How to measure whether marketing spend drives sustainable growth

Spending on marketing is easy. Knowing whether that spending is driving growth that will compound over time, rather than activity that produces short-term numbers without lasting value, is harder.

The difference between activity and growth

Marketing activity produces metrics. Campaigns generate impressions, clicks, and sign-ups. Social posts generate engagement. Events generate leads. These numbers can all be moving in the right direction while the underlying business is not getting healthier.
Sustainable growth means acquiring customers who stay, whose lifetime value exceeds their acquisition cost by a meaningful margin, and whose presence in the product creates conditions for further growth through referral, upsell, or network effects. None of those things are captured by impressions or click-through rates.

The metrics that indicate sustainable growth

Cohort retention is the most revealing metric. If the customers acquired in month one are still active at month six, month twelve, and month eighteen at a similar or improving rate to those acquired in earlier months, the acquisition is producing durable customers. If retention is declining across cohorts, you may be acquiring more customers while actually getting worse at acquiring good ones.
CAC payback period tells you how quickly the business recovers the cost of acquiring a customer. If the payback period is lengthening even as the business grows, the growth is becoming less efficient over time. If it is shortening, the opposite is true.
Organic traffic and organic sign-ups as a proportion of total acquisition tell you whether the business is building a marketing asset, a brand, a body of content, a word-of-mouth reputation, that reduces its dependence on paid spend over time. A business where organic acquisition is growing as a share of total is building something sustainable. A business where paid spend is the only thing holding acquisition numbers up is building a dependency.

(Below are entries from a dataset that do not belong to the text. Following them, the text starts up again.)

Calculated results with some random noise added

formula & space group & system & method & remark & result \\
\hline
monoclinic HfO2 & - & Ta on Hf's site next to Y on Hf's site & approximate HSE06 & - & E_B (neutral) 4.37 eV \\
β-Ga2O3 & C2/m & complex of Li on the Ga sublattice and a single Fe atom replacing Ga at nearest-neighbour separation & approximate HSE06 & - & E(-1/-2) − E_VBM 1.48 eV \\
4H-SiC & - & complex of a C vacancy and substitutional vanadium on the Si site & approximate HSE & - & binding energy of the complex (positive = bound) for (vanadium$_{\mathrm{Si}}$-V$_{\mathrm{C}}$)$^{+1}$ from vanadium$_{\mathrm{Si}}^{0}$ + V$_{\mathrm{C}}^{+1}$ 1.57 eV \\
silicon & - & S_Si-N_i pair & approximate HSE06 & - & pair binding energy at total charge 0 1.87 eV \\
wurtzite AlN & - & complex of Mg at a site normally held by Al and Hf occupying one Al site at nearest-neighbour separation & approximate HSE06 & - & binding energy (positive if they attract) (between neutral defects) 4.18 eV \\
theta-Al2O3 & C2/m & Mg_Al-H_i pair & approximate HSE06 & - & stabilization energy of the pair in Mg_Al(-1) + H_i(+1) → Mg_Al–H_i(0) 1.19 eV \\
Hf0.5Zr0.5O2 in hafnia's polar orthorhombic form, with Hf and Zr in alternate (001) planes & - & Mg_Hf-Sc_Hf complex & approximate HSE06 & the host may rearrange around Mg_Hf–Sc_Hf(0) & ε(0/-1) referenced to the valence band edge 0.85 eV \\
α-quartz SiO2 & - & nearest-neighbour pair of Ga on the Si sublattice and the Li_i defect & approximate HSE06 & Ga_Si–Li_i can rearrange into a lower defect & binding energy with pair and constituents neutral 7.38 eV \\
TiO2 & P42/mnm & S hopping via vacancies, rutile, on O's site, paired with a vacancy of O, charge +2 & approximate r2SCAN & - & long-range migration barrier (within the (0 0 1) plane) 1.52 eV \\
hexagonal La2O3 & P-3m1 & complex of the Si-on-La substitution and Sr occupying one La site at nearest-neighbour separation & approximate HSE06 & - & binding energy (positive if they attract) (between neutral defects) 4.38 eV \\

Provenance: each value below was estimated by a machine-learned model emulating the named method, and none was calculated or measured. Some random noise has been added.

The entry for Ge containing an interstitial Fe atom attached to a single Al2V defect (remark: all defects neutral) records the ML-estimated HSE06 stepwise interstitial binding energy as 2.7 eV.
For the Pb/Si(111) heterointerface hosting Te on a host lattice site (remark: an idealized interface), the interfacial segregation energy (energy at the preferred interface site, taking the semiconductor interior as zero) at the ML-estimated r2SCAN level of theory is -2.06 eV.
According to ML-estimated r2SCAN, the dopant segregation energy (positive if the dopant prefers the semiconductor interior to every interface site) for the ZrSi/Ge(110) heterointerface hosting interstitial F (remark: an idealized interface) equals about -1.14 eV.
The entry for the Pt interstitial adjacent to a single C atom replacing O in SiO2 (P3221) records the ML-estimated HSE06 defect-pair binding energy (all species neutral, positive for attraction) as about 5.8 eV.

Calculated results with some random noise added

Crystal & Symmetry & Case & Theory & Result \\
\hline
monoclinic HfO2 & - & Mg on Hf's site next to Ta on Hf's site & approximate HSE06 & binding energy of the neutral pair 3.72 eV \\
rutile GeO2 & P42/mnm & O monovacancy as a nearest neighbour of Si on the Ge sublattice & approximate HSE06 & binding energy (positive if they attract) (between neutral defects) 0.18 eV \\
β-Si3N4 & - & complex of a C atom occupying a N site and C replacing a Si atom & approximate HSE06 & binding energy (positive if they attract) (C_N(0) + C_Si(0) → C_N–C_Si(0)) 1.3 eV \\
h-BN & - & Be substituting for B adjacent to a vacancy on the N sublattice & approximate HSE06 & reaction energy gain for Be_B(-1) + v_N(+1) → Be_B–v_N(0) 2.96 eV \\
Surrogate-model predictions

{"compound": "α-Al2O3", "system": "substitutional Cl on the O site and Sn substituting for Al on neighbouring sites", "method": "ML-HSE06", "remark": "shallow levels aren't counted", "location of ε(+2/0) above the valence band edge [eV]": 5.12}
{"compound": "4H-SiC", "system": "1NN complex of the Cl_Si substitutional defect with a single Cl interstitial", "method": "surrogate HSE06", "remark": "shallow levels aren't counted", "(0/-1) level measured from the valence band maximum [eV]": 2.59}
{"compound": "alpha-quartz SiO2", "system": "first-neighbour pair formed by substitutional Be on the Si site and interstitial Li", "method": "ML-HSE06", "binding energy for E_F pinned at the conduction band's bottom [eV]": 1.08}
{"compound": "wurtzite AlN", "space_group": "P63mc", "system": "1NN complex of In substituting for Al with Se occupying one N site", "method": "surrogate HSE06", "remark": "shallow levels aren't counted", "ε(+3/+1) referenced to the valence band edge [eV]": 0.17}
{"compound": "crystalline InGaZnO4, with Ga and Zn ordered in rows", "system": "single Co interstitial with the W_In substitutional defect as its nearest neighbour", "method": "ML-HSE06", "remark": "shallow levels aren't counted", "depth of the +4/+3 level below the CBM [eV]": 1.34}
{"compound": "quartz-type GeO2", "system": "C at a site normally held by O immediately neighbouring substitutional Hf on the Ge site", "method": "surrogate HSE06", "remark": "shallow levels aren't counted", "ε(+4/+3) above the valence band maximum [eV]": 0.83}
{"compound": "wurtzite GaN", "space_group": "P63mc", "system": "first-neighbour pair formed by an interstitial Na atom and interstitial N", "method": "ML-HSE06", "energy lowering upon pairing, N_i(-1) + Na_i(+1) → N_i–Na_i(0) [eV]": 1.22}
{"compound": "bulk 2H-MoS2", "system": "P occupying one S site directly beside the Mn_i defect", "method": "estimated HSE06", "binding energy (positive if they attract) (P_S(-1) + Mn_i(+2) → P_S–Mn_i(+1)) [eV]": 1.17}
Estimated by a model fitted to DFT

P4/mmm CuAu(001) on Pnma NiSi(001)
functional: ML-estimated r2SCAN+rVV10
work of separation: 3.66 J/m2

Al(100)/Ti2GaC(0001) interface
functional: ML-estimated r2SCAN+rVV10
work of separation: 4.04 J/m2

The question to ask every quarter

If we stopped all paid marketing spend today, what would happen to new customer acquisition over the next three months? The answer to that question reveals how much of the growth is structural and how much is purchased. The gap between those two is the measure of how much marketing work has built something lasting versus how much has bought temporary results.
Sustainable growth means the business gets better at growing over time, not just bigger. Cohort retention, organic acquisition share, and CAC trend tell you whether that is happening.